I’ve created hundreds of designs for Soul Flower products over the years, and this particular project is an interesting example of turning something handmade into something digital, and repurposing a strong concept across a variety of branded collateral.
Soul Flower is an apparel and gifts brand of ethically-produced, eco-friendly goods. The company and brand emphasize positivity, kindness, good vibes, and self-expression.
In 2013, we created a manifesto statement during a company-wide meeting. Together, we brainstormed and documented over 100 statements of what we as a team and company value, what we believe in, what we stand for, and what Soul Flower represents to us.

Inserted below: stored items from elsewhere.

DFT results

PBE run on TiZn (Pm-3m, No. 221), in the MnZn lattice finished: calculated VBM–CBM gap = 0.0 eV
PBEsol run on Mn2SiSn (P-6m2, No. 187) finished: total magnetic moment per atom = 0.9 μB per atom
PBE+D3(BJ) run on Br2NaO8Rb (R3m, No. 160) finished: density = 2.578 g/cc, mean nearest-neighbour distance = 1.840 Å, a = 5.729 Å, length of lattice vector c = 26.94 Å, ⟨dNN⟩ (Br site, 4-fold coordination) = 1.659 Å
r2SCAN run on rock-salt yttrium monoantimonide (Fm-3m, No. 225), in the YBi lattice (remark: without LO-TO splitting) finished: maximum zone-center phonon frequency (no LO-TO splitting) = 141 1/cm
r2SCAN+D3(BJ) run on MoS8SnW2 (P3m1, No. 156), -2% axial strain in the [11-20] direction finished: a = 3.268 Å, length of lattice vector c = 24.65 Å, density = 6.193 g/cc, mean nearest-neighbour distance = 2.435 Å, smallest first-neighbour distance of tungsten = 2.416 Å, longest W–neighbour distance in the first coordination sphere = 2.436 Å
PBEsol run on K4NiPt (R-3m, No. 166), +2% axial strain in the [1-100] direction finished: ΔE vs. the undeformed cell = 0.558 meV/atom, uniaxial stress (tension positive) = 0.266 GPa
rigid-ion Morse (force field) run on Ba3Sn2O7 (I4/mmm) (remark: without LO-TO splitting) finished: maximum zone-center phonon frequency (no LO-TO splitting) = 674 1/cm
PBEsol run on Ba3Hf2O9Sn (P4/mmm, No. 123) finished: enthalpy of formation = -3.1 eV/atom
revTPSS run on CaGe2 (calcium digermanide) (P-3m1, No. 164) finished: atomic volume = 23 Å3/atom
revPBE run on Co2Fe3Pd (P4/mmm, No. 123), in the Fe3Co2Ni lattice finished: total magnetic moment per atom = 2.1 μB per atom
PBE+D3(BJ) run on S7Se3Sn5 (P3m1, No. 156), ordered, space group P3m1, 10% unlike pairs finished: density = 5.010 g/cc, mean nearest-neighbour distance = 2.621 Å, a = 3.715 Å, length of lattice vector c = 29.25 Å
LDA run on MoS3SeW, 2D sheet, uniaxially strained in-plane by +1.6%, normal to a shortest lattice vector, remaining dimensions unchanged (remark: doubtful) finished: electron affinity (EA) = 4.6 eV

DFT results

r²SCAN+rVV10 run on Cs₂Pd₃S₄ (Fmmm) finished: crystal density = 5.08 g/cm³, formation energy ΔE_cp relative to the most competing phases = -81 meV/atom, energy of cohesion = 3.92 eV/atom; vs experimental value: Cs2Pd3S4 (C2/m): density = 4.93 g/cm³ (pycnometry)
DFT (r2SCAN) run on LaMnSi₂ (Cmcm) finished: crystal density = 5.29 g/cm³, formation energy ΔE_cp relative to the most competing phases = -2 meV/atom, energy of cohesion = 4.78 eV/atom, density of states at the Fermi level = 0.38 per eV per atom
DFT results

| crystal | symmetry | theory | density-of-states mass of conduction electrons [mₑ] | effective DOS Nc (T = 300 K) [cm^-3] | spacing of the two lowest conduction bands in the spin channel of the CBM [eV] | mh* [mₑ] | hole DOS mass mdh [mₑ] | hole effective density of states (Nv) at 300 K [cm^-3] |
|---|---|---|---|---|---|---|---|---|
| Am(OH)3 | P6_3/m, no. 176 | r²SCAN | 27 | 3.6e+21 | 0.00 | 28 | 20 | 2.2e+21 |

To finalize the manifesto, a small team took this list and edited it down to a handful of statements. Our staff writer combined it all into one manifesto poem. I added illustrations and created a print-ready layout. Our in-house screenprinting team printed the design on a poster for every employee.
Originally just the result of an internal team-building exercise, we decided to share our manifesto with the public on the back of the spring/summer print catalog in 2014.
The second life of this manifesto started when I turned it into a t-shirt design. First, I simplified the text and then drew the letters on to a wood block. I then carved the block, keeping the text right-side out instead of backwards like block prints typically are, because I knew I would be scanning it and could flip it digitally later. Finally, I inked the block, made a few prints, and scanned the print into my computer.
Since Soul Flower screenprints all of its garments, I turned the woodcut print into a screenprint so it could be manufactured quickly. The texture left behind by the carving is still intact in the print, adding a natural worn and handmade quality to the design.
After the t-shirt, I output screenprint-ready art for headbands, tote bags, and zip pouches, as well as digital-print-ready files for recycled paper posters.
We then incorporated an even shorter “mini-festo”” version into branding materials for marketing. I created new typeset layouts and print-ready files for shipping envelopes, rebranded hangtags, and signage for retail shops. I also applied the art to various digital graphics and online ads.
The evolution of this manifesto design shows how rewarding yet practical it can be to iterate on a successful concept. By creating something so steeped in the soul of the brand, the manifesto naturally lent itself to usage across products and surfaces.